Giving up might have seemed the logical thing to do. But my previous experience as CEO of International Rectifier dealing with industry behemoths told me that they could neither analyze situations nor implement solutions as fast as a nimble specialist outfit like iSuppli. The threat just made us even more determined to build out our capabilities rapidly and outflank Bigfoot.

Be prepared to refocus the business—radically, if necessary. Fast forward another year. iSuppli was starting to find its groove. We had 175 employees and a couple of demonstration engagements going with a handful of clients in locations around the world. We were moving millions of electronic parts a week. We were a 24/7 global operation. And our sophisticated supply chain management and information gathering processes, which we had exclusively developed, were reducing the volatility of the supply chains we managed.

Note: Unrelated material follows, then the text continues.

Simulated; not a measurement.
{"step": "MoO2Cl2* + Zn* → MoO2Cl* + ZnCl*", "covered_by": "Zn*, 16 in the cell, or 14.3 a nm²", "face": "Mo(110)", "about": "Part of a network of reactions for the thermal atomic layer deposition of Mo on itself. The slab was cut from the crystal at rev-vdW-DF2's lattice (a = 3.149 Å), and is 6.7 Å thick, with its lowest 50% of atoms held. In rev-vdW-DF2's tests of this slab with Cl, CO and an adatom, a finer k-mesh than the energies' moved an energy of adsorption by up to 0.03 eV (1.5%), a wider cell (where the site was the same) by 0.02 eV (0.8%), and more held layers by 0.02 eV (0.9%), where the percentages are of those energies' mean size. ", "method": "Plane-wave PAW DFT in our DFT code. rev-vdW-DF2 made the structures and vibrations, from starts that learned potentials proposed, and r²SCAN+rVV10, optB88-vdW and RPBE are single points on those structures. optB88-vdW is close kin to rev-vdW-DF2, so their agreement shows little. RPBE has no dispersion, so it binds large fragments too weakly, to the slab and to each other. A star marks what is adsorbed. Energies are electronic, with no zero-point energy unless they say so. PET-MAD ran with D3 dispersion. The slab is Mo64, with its lowest 32 atoms held, in a cell of 1.12 nm² by 25 Å, with a dipole correction. Its k-mesh is 2×2 shifted for structures and 3×3 for energies, which are extrapolated from a Gaussian smearing of 0.2 eV. Each energy had a search for lower electronic states. rev-vdW-DF2's also tested for a magnet, and the other methods have spin only where it found one. In a bond or a structure the slab's atoms are marked (s) and the layer's (l), and z is from the slab's highest atom under the layer alone. Atoms count as bonded within 1.22 times the sum of their covalent radii plus 0.1 Å, and hollows of different stacking aren't told apart. The layer serves as the surface. Its atoms stay near their places in the lowest arrangement found in which all touch the slab, and none of the slab's moves by over about 1.8 Å. Each energy is taken against that layer alone. Whatever the equation names is added to the whole layer. Whether such a layer would form, or last at a process's temperature, isn't tested here. Each reactant and product is at its lowest found, in a cell of its own with the whole layer.", "the_layer_alone_in_rev-vdW-DF2": {"copies_by_their_bonds": {"Zn to 4 Mo": 16}, "contacts_of_bonding_length_between_copies": {"Zn–Zn": 32}}, "search": "The learned potential PET-MAD began 18 scans and 40 guesses with the bonds half made, and refined the lowest. DFT tried 3 of its lowest paths, and a lower one may exist. Moves between sites are taken to be faster than the step.", "known_errors": ["Against 15 barriers of small molecules on Ru, Rh, Ir and NiAl, derived from measurements (three are those of functionals that match molecular beams, one of them RPBE), the mean absolute error was 0.41 eV (46% of the mean size) in rev-vdW-DF2, 0.50 (55%) in r²SCAN+rVV10, 0.35 (39%) in optB88-vdW and 0.16 (18%) in RPBE. On average rev-vdW-DF2 put the 7 from the gas 0.56 eV (77%) too low, the 5 splittings on the surface 0.29 eV (31%) too low and the 3 recombinations 0.28 eV (22%) too high. In rev-vdW-DF2, 29 differences between them of over 0.2 eV (0.87 on average) were 58% off, and 86% had the right sign. So rev-vdW-DF2 missed our pass mark (0.2 eV and 25%, with differences under 50% off and 85% right in sign). RPBE met it. Trends between faces are barely tested. No measured case had a halogen, a precursor or a large ligand, or was on Mo or a silicide.", "In all 26 whole reactions that were checked against tabulated enthalpies (of metal halides, carbonyls and RuO₄), all four methods put the way from the gaseous precursor to the film too far uphill, by a mean 1.6 to 1.9 eV a molecule (47% to 57% of the mean size). Their spread doesn't show this error, and how it's shared among the steps is unknown.", "That check is of clean faces. Among spectators only two values were checked, water's binding among O on Ru and CO's barrier to burning among O on Rh (with 0.44 of a layer, against the measured 0.5), and the mean absolute error was 0.18 eV (20% of the mean size) in rev-vdW-DF2, 0.33 (37%) in r²SCAN+rVV10, 0.18 (21%) in optB88-vdW and 0.27 (30%) in RPBE. These are too few for a pass.", "A lower arrangement may exist. For 28 of 280 early fragments on covered faces, a saddle's descent lay over 0.07 eV below the search's state: for two large precursors by about 1 eV, or a third of their binding, and otherwise by up to 0.4 eV.", "Of 161 random states and tops on covered faces, a search twice as long from another seed found one lower by over 0.1 eV for 29 (18%), by 1.12 eV at most, and only a higher one for 25. It found one for 1 of the 2 that had none.", "In 14 random cases with no spin in the narrower cells, VASP's r²SCAN+rVV10 gave the saddles' heights over their two ends within 0.008 eV of this program's on average (1.0% of their mean size), and 0.04 eV at worst."], "outcome": "The top is a saddle that was converged on DFT's forces, with a negative curvature along its mode. DFT relaxations from its two sides gave the structures before and after it. It's the highest point of a path of several stages, not all of which DFT followed.", "top_above_the_reactants_eV": {"covered": {"rev-vdW-DF2": 0.09, "r²SCAN+rVV10": -0.14, "optB88-vdW": 0.08, "RPBE": 0.11, "range": "0.25 eV, 238% of their mean size (0.23 eV without RPBE)"}, "clean": {"rev-vdW-DF2": 0.75, "r²SCAN+rVV10": 0.89, "optB88-vdW": 0.63, "RPBE": 0.47}}, "rates": {"about": "By transition-state theory, at kT/h over the highest in free energy of the top and the two sides, with no tunnelling, diffusion or count of equivalent paths. Where two fragments meet, a constant is per site, and is to be multiplied by both coverages. The adsorbate's atoms vibrate harmonically on a rigid slab, with imaginary modes and those under 50 cm⁻¹ raised to that, which understates the entropy of what is loosely bound. They leave out the layer's own vibrations and the entropy of its arrangements. The products apart have no energy here, so no rise to them is counted.", "°C": [200, 300, 400], "forward": {"rev-vdW-DF2_zero_point_change_to_the_top_eV": -0.01, "rev-vdW-DF2_prefactor_over_the_top_at_300_°C_per_s": "1.5e+12", "log10_rate_constant_per_s": {"rev-vdW-DF2": [11.3, 11.5, 11.6], "r²SCAN+rVV10": [13.0, 13.1, 13.1], "optB88-vdW": [11.4, 11.5, 11.6], "RPBE": [11.1, 11.3, 11.4], "range": [1.9, 1.8, 1.7], "range_without_RPBE": [1.7, 1.6, 1.5]}}}, "in_rev-vdW-DF2": {"apart": {"MoO2Cl2*": "Mo to 2 Zn; Cl to 2 Zn; O to 1 Zn (×2)", "Zn*": "Zn to 4 Zn"}, "along_the_path": {"before": {"eV_against_the_top_on_the_structures_mesh": -0.11, "parting_Mo1–Cl2_Å": 2.5, "forming_Cl2–Zn6_Å": 2.42, "bonded": "Mo to 2 Zn; Cl to 1 Zn; O to 1 Zn; Zn to 3 Zn"}, "top": {"eV_against_the_top_on_the_structures_mesh": 0.0, "parting_Mo1–Cl2_Å": 2.94, "forming_Cl2–Zn6_Å": 2.44, "bonded": "Mo to 3 Zn; Cl to 1 Zn (×2); O to 1 Zn; Zn to 2 Zn"}, "after": {"eV_against_the_top_on_the_structures_mesh": -0.18, "parting_Mo1–Cl2_Å": 4.06, "forming_Cl2–Zn6_Å": 2.36, "bonded": "Mo to 2 Zn; Cl to 1 Zn (×2); O to 1 Zn; Zn to 2 Zn"}}, "at_the_top": {"bonds_to_the_slab_Å": {"Mo1–Zn(l)": [2.69, 3.0, 3.13], "Cl2–Zn(l)": [2.53], "Cl3–Zn(l)": [2.54], "O5–Zn(l)": [2.04], "Zn6–Zn(l)": [2.39, 2.93]}, "own_bonds_Å": {"Mo1–Cl2": 2.94, "Mo1–Cl3": 2.43, "Mo1–O4": 1.68, "Mo1–O5": 1.88, "Cl2–Zn6": 2.44, "O5–Zn6": 2.07}, "bader_charge_e": -0.9, "bader_charges_e": {"Mo1": 1.67, "Cl2": -0.61, "Cl3": -0.59, "O4": -0.76, "O5": -1.09, "Zn6": 0.47}, "work_function_eV": {"the_layer_alone": 4.59, "with_it": 4.94}, "moment_of_the_cell_μB": 0.82, "wavenumbers_cm-1": "51i 31 37 55 79 95 120 125 133 156 169 187 223 271 299 348 584 975", "structure_Å": "Mo1 0.00 0.00 4.61; Cl2 -2.15 2.00 4.74; Cl3 1.15 2.14 4.59; O4 1.00 -0.92 5.60; O5 -1.61 -0.88 4.22; Zn6 -3.48 0.01 4.25; Zn(l) 0.38 1.93 2.18; Zn(l) 1.13 -0.68 2.28; Zn(l) -1.56 -0.80 2.19; Zn(l) -2.39 2.00 2.22; Zn(l) -4.51 -0.75 2.23"}}, "notes": ["The equation's Zn* is a further atom on the whole layer, which is often bound more weakly than the layer's own, and its coverage isn't the layer's. Handing the same piece to the layer's own atoms is another step, the plain splitting.", "The clean face's top is no saddle.", "Where a top lies below the reactants or the products, the barrier is only the rise to the higher of those."], "doubts": ["Some of these results are doubtful; see the notes after them."], "notes_on_the_results": {"doubts": ["On PET-MAD 51 of 64 starts of MoO2Cl2* on the clean face broke up, so it may split as it lands. Its state is only the lowest that stayed whole.", "The new bond has already formed in the minimum before this top. DFT didn't follow the way there, so the barrier may be too low."]}, "run_times": ["a search for a fragment's layers with the learned potential PET-MAD (89 atoms): 1,170 s on 16 vCPUs (AMD EPYC).", "anneals by molecular dynamics, and relaxations with a learned potential, and not DFT (80 atoms): 114 s on one shared H100.", "relaxations with a learned potential, and not DFT (80 atoms): 1 s on one shared H100.", "rev-vdW-DF2 relaxation of a slab in our DFT code, 2 runs (80 atoms): 41 to 50 s each on 16 vCPUs (AMD EPYC).", "rev-vdW-DF2 single point on a slab in our DFT code, with a search for lower electronic states, 4 runs (80 to 86 atoms): 25 to 640 s each on 16 vCPUs (AMD EPYC, Intel Xeon).", "a search for a fragment's poses with the learned potential PET-MAD (85 atoms): 718 s on 16 vCPUs (Intel Xeon).", "a search for a step's saddles with the learned potential PET-MAD (86 atoms): 1,052 s on 16 vCPUs (Intel Xeon).", "rev-vdW-DF2 search for a saddle and its ends in our DFT code, with the learned potential PET-MAD choosing the steps (86 atoms): 8,025 s on 16 vCPUs (AMD EPYC).", "r²SCAN+rVV10 single point on a slab in our DFT code, with a search for lower electronic states, 2 runs (80 to 86 atoms): 216 to 1,630 s each on 16 vCPUs (AMD EPYC, Intel Xeon).", "optB88-vdW single point on a slab in our DFT code, with a search for lower electronic states, 2 runs (80 to 86 atoms): 76 to 761 s each on 16 vCPUs (AMD EPYC, Intel Xeon).", "RPBE single point on a slab in our DFT code, with a search for lower electronic states, 2 runs (80 to 86 atoms): 56 to 261 s each on 16 vCPUs (AMD EPYC).", "rev-vdW-DF2 force constants of an adsorbate by finite differences in our DFT code (86 atoms): 1,633 s on 16 vCPUs (Intel Xeon)."]}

Then we became a victim of our own success. Our largest, most sophisticated, and highest-profile client declared they were ready to commit to our platform globally if we would commit to investing in a global build out. But this was right after the dot-com bubble had burst and the $15 million dollars we needed to meet the client’s request was scarce. Our investors said they would somehow get the money we needed if the client would give us a multi-year contract with a minimum guaranteed payment that would at least cover our extra costs. But the client refused to even consider guarantees. They decided to go with our less sophisticated but better financed competitors. Unable to raise the money for a global build-out and with the defection of our highest-profile customer, we found our other supply chain management customers abandoning us.

Because Plan A rarely works out as expected, young companies should have plan B at the ready—and plan C, plan D, and so on, for that matter. My plan B was to focus on all the ways we helped our clients improve their supply chains that did not require deploying major global infrastructure. We had created world-class data collection and information analysis teams who had in turn created unique and valuable data subscription services that our clients did not want to see go away. It was exactly the information I had wanted at International Rectifier, information that nobody could yet provide about inventories, capacities and how many products of which type were being used by which customer. Such information, when combined with iSuppli’s supply chain management software and processes, helped us manage supply chains better than any customer could. Up and down the supply chain everyone wanted this information. We had already started selling our data and information independently of our supply chain services while we proved out the other aspects of our business model. Those data and information services represented about one-third of the revenue we were earning at the time of this calamity.

So when I couldn’t find funding, I decided to shift iSuppli into being a “market intelligence provider” to the electronics world. But it required laying off three-quarters of iSuppli’s employees. I had been up front with all employees throughout the crisis, providing weekly updates on the search for funding and talking candidly with employees who came by my office seeking the latest news. When all was said and done, nobody was surprised by the layoffs. More importantly, not a single person critical to maintaining our data collection and information business lost confidence in iSuppli and left the company.

There were other crises to come—including one where I was compelled to forgo my salary, take a second mortgage on my house, loan the company money from my savings to tide it over, and eventually come up with a complex loan participation plan with investors to keep iSuppli afloat. We continued to grow quickly and we used the loans to finish building out several valuable new data services that further accelerated our growth. The loan package not only saved the company, but worked out well for everyone—investors, employees with generous stock options, and me when iSuppli was sold a few years later for $100 million. The overarching lesson: Don’t retreat, don’t surrender.